Every line below that includes the word "polarized" needs to be copied.
........
Relaxed structures: GaAlO3

One point defect at a time was put into GaAlO3: O vacancy (site 4 of 6); Al vacancy (4-fold site); Ga vacancy (4-fold site). The perfect cell has 30 atoms. Its lattice was held, and the atoms relaxed.

A neutral O vacancy (site 4 of 6) in GaAlO3 (P1), 30-atom cell, relaxed in PBEsol (VASP):
29
Lattice="-2.057 2.5641 -5.5701 -4.8617 0.3321 5.5695 4.7656 5.7917 0.0006" pbc="T T T"
O -2.018 4.154 -4.146
Al 1.667 6.552 -3.809
O -0.137 6.1 -3.2
O -3.301 2.26 -2.485
O 2.177 5.12 -2.494
Ga 0.347 4.709 -1.751
Ga -0.349 7.597 -1.763
O -0.767 1.343 -1.445
O -1.471 4.251 -1.427
Ga -2.077 2.562 -1.117
Ga 3.4 5.445 -1.122
Ga -2.796 5.461 -1.129
O -5.148 3.33 -0.55
O 1.049 3.332 -0.567
O 0.347 6.242 -0.559
O -2.418 2.502 0.67
O -3.122 5.351 0.659
O 3.063 5.365 0.662
Al -5.648 3.21 1.157
Al 0.532 3.334 1.167
Al -0.125 5.988 1.17
O -1.379 7.299 1.413
Al -1.763 1.107 1.762
Al -2.606 3.966 1.785
O -4.342 3.536 2.367
O 1.195 6.456 2.376
O -1.983 2.609 3.084
Ga -3.802 2.121 3.825
O -0.141 4.576 4.049

A neutral Al vacancy (4-fold site) in GaAlO3 (P1), 30-atom cell, spin-polarized, relaxed in PBEsol (VASP):
29
Lattice="-2.057 2.5641 -5.5701 -4.8617 0.3321 5.5695 4.7656 5.7917 0.0006" pbc="T T T"
O -2.005 4.112 -4.142
Al 1.596 6.509 -3.788
O -0.174 6.117 -3.223
O -3.277 2.227 -2.478
O 2.15 5.144 -2.485
Ga -0.385 7.641 -1.791
Ga 0.337 4.68 -1.738
O -0.756 1.354 -1.493
O -1.473 4.251 -1.404
Ga 3.417 5.459 -1.171
Ga -2.078 2.552 -1.111
Ga -2.797 5.458 -1.067
O 0.486 6.295 -0.698
O 1.055 3.329 -0.562
O -5.109 3.339 -0.519
O 3.083 5.364 0.642
O -2.422 2.477 0.679
O -3.255 5.329 0.675
Al -5.593 3.204 1.174
Al 0.587 3.238 1.15
O -1.597 7.42 1.34
O -0.793 4.311 1.383
Al -1.76 1.105 1.798
Al -2.542 3.997 1.798
O -4.312 3.533 2.394
O 1.305 6.473 2.484
O -1.956 2.614 3.122
Ga -3.763 2.107 3.807
O -0.14 4.564 4.069

A neutral Ga vacancy (4-fold site) in GaAlO3 (P1), 30-atom cell, spin-polarized, relaxed in PBEsol (VASP):
29
Lattice="-2.057 2.5641 -5.5701 -4.8617 0.3321 5.5695 4.7656 5.7917 0.0006" pbc="T T T"
O -2.028 4.128 -4.074
Al 1.622 6.568 -3.794
O -0.16 6.072 -3.237
O -3.405 2.221 -2.564
O 2.159 5.141 -2.478
Ga 0.351 4.688 -1.773
Ga -0.291 7.612 -1.687
O -0.787 1.443 -1.538
O -1.463 4.151 -1.549
Ga 3.427 5.533 -1.162
Ga -2.732 5.408 -1.134
O 1.05 3.337 -0.558
O -5.249 3.343 -0.507
O 0.284 6.188 -0.54
O -3.106 5.383 0.649
O 3.064 5.375 0.614
O -2.453 2.45 0.707
Al 0.588 3.224 1.144
Al -5.633 3.217 1.227
Al -0.136 6.102 1.171
O -0.687 4.427 1.414
O -1.389 7.329 1.512
Al -1.778 1.062 1.803
Al -2.483 4.008 1.767
O -4.26 3.541 2.325
O 1.169 6.489 2.332
O -1.981 2.581 3.135
Ga -3.792 2.151 3.809
O -0.108 4.59 4.101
........
**Expected answer**:
A neutral Al vacancy (4-fold site) in GaAlO3 (P1), 30-atom cell, spin-polarized, relaxed in PBEsol (VASP):
A neutral Ga vacancy (4-fold site) in GaAlO3 (P1), 30-atom cell, spin-polarized, relaxed in PBEsol (VASP):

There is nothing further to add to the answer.